NEW YORK – New York City’s courts will be open to more sexual-abuse lawsuits for 18 months after the City’s council overrode the veto of ex-Mayor Eric Adams on a new amendment.

The Council in November made changes to the Gender Motivated Violence Act three years after an update left courts to decide whether some victims’ claims against defendants that allegedly participated in the crime were covered by the law. Judges said they weren’t.

The new amendment covers violence motivated by gender that occurred before Jan. 9, 2022. Cases that were tossed because they were filed between March 1, 2023, and March 5, 2025, can be refiled.

Plaintiff lawyer Jeff Herman of Herman Law calls it an “empowering step forward for survivors.”

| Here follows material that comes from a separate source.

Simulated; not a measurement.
{"formula": "Sr2FeOsO6", "space_group": "Fm-3m", "property": "lattice thermal conductivity", "of": {"temperature_K": 300}, "method": {"name": "harmonic phonons by finite displacements in r²SCAN+U", "program": "Our DFT code for the forces and phonopy 4.13 for the interpolation, with our own scripts for the force constants and sums", "known_error": "In our tests of r²SCAN, 11 of 136 crystals with a measured structure had an imaginary mode, and in 7 crystals whose lowest mode was at 20i to 73i cm⁻¹, VASP's lay within 9 cm⁻¹ of it."}, "notes": ["Its magnetic state has less symmetry than its space group, as has any distortion that comes with it, which can split modes, and where it makes two kinds of one named point, the softer is listed.", "The values leave out spin–orbit coupling.", "The remaining notes are on the crystal's structure and ground state.", "A real form can lie above another if it is made at high pressure or temperature. DFT can also misrank two forms, as r²SCAN puts rutile above anatase, and hcp Co above bcc.", "The magnetic orders were compared without spin–orbit coupling, which is strong on Os, and can change which is lowest.", "r²SCAN+U can choose the wrong magnetic order, or give one to a crystal that really has none."], "caution": "Some of these results are doubtful; see the notes after them.", "values": {"conductivity_W_per_m_K": null}, "structure": {"cell": {"a": 7.88}, "sites": [["Sr", "8c", 0.25, 0.25, 0.25], ["Fe", "4a", 0, 0, 0], ["Os", "4b", 0.5, 0.5, 0.5], ["O", "24e", 0.2531, 0, 0]], "relaxed_in": "r²SCAN+U (U = 2.5 eV on Fe)", "starting_structure": "a calculated one from the Materials Project"}, "ground_state": {"method": "r²SCAN+U", "program": "our DFT code", "energy_above_hull_meV_per_atom": 8, "magnetic_order": "antiferromagnetic"}, "notes_on_the_results": {"notes": ["No conductivity was calculated, since the Boltzmann equation needs every phonon to be real.", "There are imaginary modes at 3 of the 4 wavevectors that were calculated. The lowest calculated mode is 128i cm⁻¹ at Γ. It has 100% of its kinetic energy on O. O moves furthest. So the crystal would distort at 0 K, unless zero-point motion prevents it. Heat can make such a structure stable, which harmonic phonons can't show.", "The remaining notes are on the crystal's structure and ground state.", "The crystal lies 8 meV per atom above another structure of this formula, one from our own calculations in space group I4/m.", "In its magnetic order, a distortion strains the crystal by up to 0.8%, which is averaged out in the structure that is given.", "The crystal has moments on Os, which has no U, and in our tests on such compounds the gap in r²SCAN+U was typically a third of HSE06's."]}, "run_times": {"this_property": ["Our DFT code, r²SCAN+U single point, 30 runs (spin-polarised): from 15 s (20 atoms, 256 k-points) to 1.9 min (40 atoms, 128 k-points) on 16 vCPUs, summing to 31 min.", "Our DFT code, PBEsol+U single point, 3 runs (20 atoms, spin-polarised): from 11 s (36 k-points) to 29 s (256 k-points) on 4 vCPUs (AMD EPYC), summing to 59 s.", "Our DFT code, PBEsol+U relaxation (20 atoms, 72 k-points, spin-polarised, 5 steps): 10 s on 16 vCPUs (AMD EPYC).", "Our DFT code, PBEsol+U single point with band energies, 2 runs (20 atoms, 150 k-points, spin-polarised): 11 s (bands at 23 k-points) and 21 s (bands at 80 k-points) on 16 vCPUs (AMD EPYC).", "Our DFT code, PBEsol+U DFPT permittivity and Born charges with their ground state (20 atoms, 96 k-points, further k-points of its own for the field's response, spin-polarised): 55 s on 16 vCPUs (AMD EPYC).", "phonopy, phonon spectrum and thermal properties from given force constants (10 atoms): 3 s on 4 vCPUs (Intel Xeon).", "phonopy, phonon density of states from given force constants (10 atoms): 2 s on 4 vCPUs (Intel Xeon).", "Together these used 8.7 vCPU-hours."]}}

“Not only will institutions that enable abuse be held accountable, but survivors can now reopen previous and wrongly dismissed claims to seek the justice and validation that can be transformative for their healing,” he added.

The law passed unanimously but was vetoed by Adams as he prepared to leave office, leaving the Council vowing to override that decision.

Defendants argued the 2022 changes did not apply retroactively. The First Appellate District agreed in June in a case over alleged abuse that occurred decades earlier, finding the new claim created in 2022 that targeted enablers was not in effect during the abuse.

Hundreds of lawsuits were tossed as untimely, leading the Council to investigate how to fix that. Among those who testified on behalf of the amendment was Jerome Block, of the plaintiffs firm Levy Konigsberg.

“(I)t takes time to process trauma and be able to come forward,” he told the Council. “So nearly all of these cases occurred before 2022 because it takes a long time.

“The whole point in enacting that revival window was to allow people to come forward against enabling institutions, but because of a tactical flaw in the 2022 amendments to this law, that two-year window has been wiped out as applied to the enabling institutions, the enabling parties, the ones most responsible.”

Adams said the new amendment was a $300 million debit card for Block’s firm.